I first learned about Robert Ashley through Peter Greenaway, thanks to his Four American Composers series. I rented all four videos because I was interested in John Cage and Philip Glass. I didn’t know who Meredith Monk was, or Robert Ashley.
As it turns out, the episode on Ashley interested me the most. I didn’t understand the opera being discussed, Perfect Lives, but I knew I had to hear and watch the whole thing. I took to the internet and discovered that I could order it directly from Lovely Music, on VHS. I did so. It cost me $100—but I had to hear it.
Few people I knew at the time had ever heard of Robert Ashley. When I moved to Illinois and met Mark Tardi and Jeremy M. Davies, we bonded in part over our shared love for Perfect Lives, “an opera for television” made in the late 1970s and early 1980s. It’s still not widely known. It’s still never been broadcast in its entirety in the US. But I’m not alone alone in regarding it one of the greatest operas and long poems in the English language. (John Cage wrote of it: “What about the Bible? And the Koran? It doesn’t matter. We have Perfect Lives.”)
Perfect Lives is set in a small anonymous Midwestern town: “These are songs about the Corn Belt, and some of the people in it—or, on it.” (There are synopses of the opera’s exquisitely dizzying plot here and here—they read like something out of Gaddis, or Pynchon.) When I lived in Bloomington-Normal, IL, I took a lot of pleasure in imagining that the whole elaborate thing was set there, and was still taking place there—that I might at any minute happen upon Gwyn and Ed (the eloping lovers), “D” (“the captain of the football team”), bank robbers Raoul de Noget and Buddy (“the world’s greatest piano player”), Eleanor (who later got her own opera), and above all else, Isolde, who stands in the doorway of her mother’s house, staring into the backyard and meditating on time:
She thinks about her father’s age.

——

According to the text on Robert Ashley's opera Perfect Lives, how much did the writer pay to order it on VHS from Lovely Music?

——

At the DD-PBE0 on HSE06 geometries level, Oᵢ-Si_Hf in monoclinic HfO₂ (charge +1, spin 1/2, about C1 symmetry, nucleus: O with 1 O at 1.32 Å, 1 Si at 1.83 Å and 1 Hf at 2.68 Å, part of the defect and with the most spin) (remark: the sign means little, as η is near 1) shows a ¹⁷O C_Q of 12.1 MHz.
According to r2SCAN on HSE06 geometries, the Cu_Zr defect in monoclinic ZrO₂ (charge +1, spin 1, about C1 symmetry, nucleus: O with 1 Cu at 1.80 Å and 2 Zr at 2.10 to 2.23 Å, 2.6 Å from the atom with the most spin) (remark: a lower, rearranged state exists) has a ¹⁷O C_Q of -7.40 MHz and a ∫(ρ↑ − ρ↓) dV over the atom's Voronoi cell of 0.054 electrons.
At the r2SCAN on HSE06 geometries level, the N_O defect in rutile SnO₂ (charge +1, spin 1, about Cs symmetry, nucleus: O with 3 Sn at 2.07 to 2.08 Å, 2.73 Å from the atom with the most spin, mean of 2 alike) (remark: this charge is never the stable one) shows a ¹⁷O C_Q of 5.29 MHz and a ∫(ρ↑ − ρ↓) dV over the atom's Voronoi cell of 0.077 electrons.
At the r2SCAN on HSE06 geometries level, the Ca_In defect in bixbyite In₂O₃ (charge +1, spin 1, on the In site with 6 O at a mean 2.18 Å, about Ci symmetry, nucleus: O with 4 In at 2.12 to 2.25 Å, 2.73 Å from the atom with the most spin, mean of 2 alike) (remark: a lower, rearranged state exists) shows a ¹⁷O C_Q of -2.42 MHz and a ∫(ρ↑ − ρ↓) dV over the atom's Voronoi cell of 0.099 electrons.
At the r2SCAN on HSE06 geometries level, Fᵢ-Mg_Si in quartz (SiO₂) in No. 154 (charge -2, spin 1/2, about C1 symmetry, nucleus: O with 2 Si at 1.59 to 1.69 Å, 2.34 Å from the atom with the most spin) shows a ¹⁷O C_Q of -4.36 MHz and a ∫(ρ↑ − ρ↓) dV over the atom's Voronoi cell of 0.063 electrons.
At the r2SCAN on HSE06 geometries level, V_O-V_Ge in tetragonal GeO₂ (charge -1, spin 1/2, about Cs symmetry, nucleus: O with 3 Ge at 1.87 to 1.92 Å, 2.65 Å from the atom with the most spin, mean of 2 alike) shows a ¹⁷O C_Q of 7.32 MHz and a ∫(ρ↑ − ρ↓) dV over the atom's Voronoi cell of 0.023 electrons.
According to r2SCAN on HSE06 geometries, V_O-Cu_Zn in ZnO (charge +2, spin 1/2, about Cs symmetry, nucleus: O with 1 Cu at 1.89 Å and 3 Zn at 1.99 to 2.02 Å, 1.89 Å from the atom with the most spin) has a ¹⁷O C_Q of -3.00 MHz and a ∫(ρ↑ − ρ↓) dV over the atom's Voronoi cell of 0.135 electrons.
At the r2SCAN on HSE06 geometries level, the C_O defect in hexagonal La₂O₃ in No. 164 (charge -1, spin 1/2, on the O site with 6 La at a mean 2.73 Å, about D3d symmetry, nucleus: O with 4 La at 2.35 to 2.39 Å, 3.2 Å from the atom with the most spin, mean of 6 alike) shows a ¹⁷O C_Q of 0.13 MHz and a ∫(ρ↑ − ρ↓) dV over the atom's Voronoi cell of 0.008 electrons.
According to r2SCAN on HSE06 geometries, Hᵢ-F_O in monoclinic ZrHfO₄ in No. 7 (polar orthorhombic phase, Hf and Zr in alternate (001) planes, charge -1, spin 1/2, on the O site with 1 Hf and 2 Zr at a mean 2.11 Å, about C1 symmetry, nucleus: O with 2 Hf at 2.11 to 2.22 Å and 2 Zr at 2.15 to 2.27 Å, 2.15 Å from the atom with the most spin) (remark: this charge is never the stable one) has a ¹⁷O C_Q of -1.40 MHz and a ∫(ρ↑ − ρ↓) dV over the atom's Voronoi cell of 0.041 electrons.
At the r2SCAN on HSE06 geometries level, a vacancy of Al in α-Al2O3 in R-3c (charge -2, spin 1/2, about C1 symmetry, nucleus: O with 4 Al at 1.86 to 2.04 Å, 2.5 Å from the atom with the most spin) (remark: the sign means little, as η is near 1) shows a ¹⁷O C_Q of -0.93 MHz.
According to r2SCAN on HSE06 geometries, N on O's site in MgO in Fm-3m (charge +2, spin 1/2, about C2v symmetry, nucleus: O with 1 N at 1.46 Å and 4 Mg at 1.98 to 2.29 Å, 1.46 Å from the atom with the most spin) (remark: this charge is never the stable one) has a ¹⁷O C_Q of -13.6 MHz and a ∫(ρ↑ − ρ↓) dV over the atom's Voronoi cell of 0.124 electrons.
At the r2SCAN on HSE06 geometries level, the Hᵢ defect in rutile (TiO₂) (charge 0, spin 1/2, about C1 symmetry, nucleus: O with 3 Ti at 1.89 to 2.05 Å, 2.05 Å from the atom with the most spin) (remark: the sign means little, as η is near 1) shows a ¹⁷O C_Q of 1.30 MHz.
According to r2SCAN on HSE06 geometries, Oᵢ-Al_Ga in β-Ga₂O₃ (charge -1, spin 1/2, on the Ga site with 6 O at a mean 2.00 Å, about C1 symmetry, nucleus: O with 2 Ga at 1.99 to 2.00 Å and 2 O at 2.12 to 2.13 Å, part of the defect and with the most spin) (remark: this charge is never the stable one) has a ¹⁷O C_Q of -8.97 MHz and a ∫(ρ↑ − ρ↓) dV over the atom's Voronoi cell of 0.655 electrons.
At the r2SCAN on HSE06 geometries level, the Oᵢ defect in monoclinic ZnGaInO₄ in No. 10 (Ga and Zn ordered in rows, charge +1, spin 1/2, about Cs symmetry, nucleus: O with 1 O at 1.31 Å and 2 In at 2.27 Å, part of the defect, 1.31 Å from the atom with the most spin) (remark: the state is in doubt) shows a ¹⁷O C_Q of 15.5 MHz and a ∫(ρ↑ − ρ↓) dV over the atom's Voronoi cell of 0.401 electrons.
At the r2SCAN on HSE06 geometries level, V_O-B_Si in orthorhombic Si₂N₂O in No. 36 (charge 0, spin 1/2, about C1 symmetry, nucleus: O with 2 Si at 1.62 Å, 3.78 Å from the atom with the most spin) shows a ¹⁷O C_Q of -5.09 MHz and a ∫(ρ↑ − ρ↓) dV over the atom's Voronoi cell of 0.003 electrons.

——

**ANSWER TO THIS EXERCISE**
$100